Uncle Boyce is from Long Liam, a village that recently built its own micro-hydro system, which at the time of writing has failed to light up the village. Despite strong community involvement in building and maintenance, the Long Liam project has been riddled with technical problems, mainly because the pathway of the penstock (the pipe that directs the water) from the water source to the power house is not a straight shot.
If the penstock needs to move, this means months of more muddy, sweaty work on difficult terrain. But Boyce says it is totally worth it. Now that he has seen that Gara’ system has operated for decades, a few more months of work is nothing compared with virtually free, clean energy that will keep his village lit long after he is gone.
Uncle Boyce’s village is no stranger to the fight against big hydro. Long Liam residents joined those from dozens of other villages to campaign against the Baram dam, which would have been the second largest megadam of its kind in Asia. Had it been built, Baram would have flooded an area of 400 square kilometers and displaced approximately 20,000 people. After seven years of blockades and campaigning, the plans for the dam were shelved, a rare grassroots victory in this part of the world.
The campaign against the Baram dam sparked something in Uncle Boyce. The fight wasn’t just about one mega project. It was about the rivers and the forest, the health of the whole ecosystem that is unrelentingly under threat — if not from megadams then from mines, from logging encroachment, and from oil palm plantations. To Ngau, keeping the forest healthy is common sense — his culture and the forest are intimately connected.
A lot of what seems like common sense to people like Uncle Boyce is backed up by the science. Granting Indigenous people native customary ownership over land has been proven in some cases to be the most effective method to stem deforestation and illegal wildlife trade, regularly beating out “fences and guns” approaches — like national park designations that keep local communities out or policing efforts that throw locals in jail. This is because people like Gara and Uncle Boyce have a vested interest in keeping these ecosystems alive and healthy — it is their home, not a resource to be ravaged for short-term gain. They’re also not creating policies from the outside looking in, but can lean on their inherited knowledge about how to hunt, fish, and use the forest as part of the ecosystem, not its adversary.
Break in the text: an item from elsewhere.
Simulation summary

1. Hf₃Rh₂Cu in P4/mmm: DFT-PBEsol E_form -0.60 eV/atom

As we return from the micro-hydro a hornbill passes slowly above us. This is the first hornbill I have ever seen in the wild and it is larger than I expected, large enough that you can hear its wings whooshing overhead. As Malaysia’s national bird and the symbol of Sarawak, it is a fitting reminder of why we are here. Like so many species around the world, the majestic birds have suffered from habitat loss and over-hunting, and are now protected.
More than 80 percent of Sarawak’s forests have been damaged in what was considered some of the Earth’s wildest lands only 35 years ago. The remaining primary forests contain precious biodiversity, revered and sacred species that never asked for any of this. If we can’t protect the tropics to dig ourselves out of a climate hole, we should consider doing it so that our grandchildren get to live in a world shared with leopards, gibbons and hornbills.
It is not an overstatement to say that our Indigenous friends are at the forefront of some of the most important solutions to the environmental issues of our age. If we are to avoid catastrophic climate change, people like Uncle Boyce and Gara must be heard. Perhaps the key to our planetary survival is to talk less and listen more, and to stop overlooking common sense solutions like micro-hydro coming from the ground.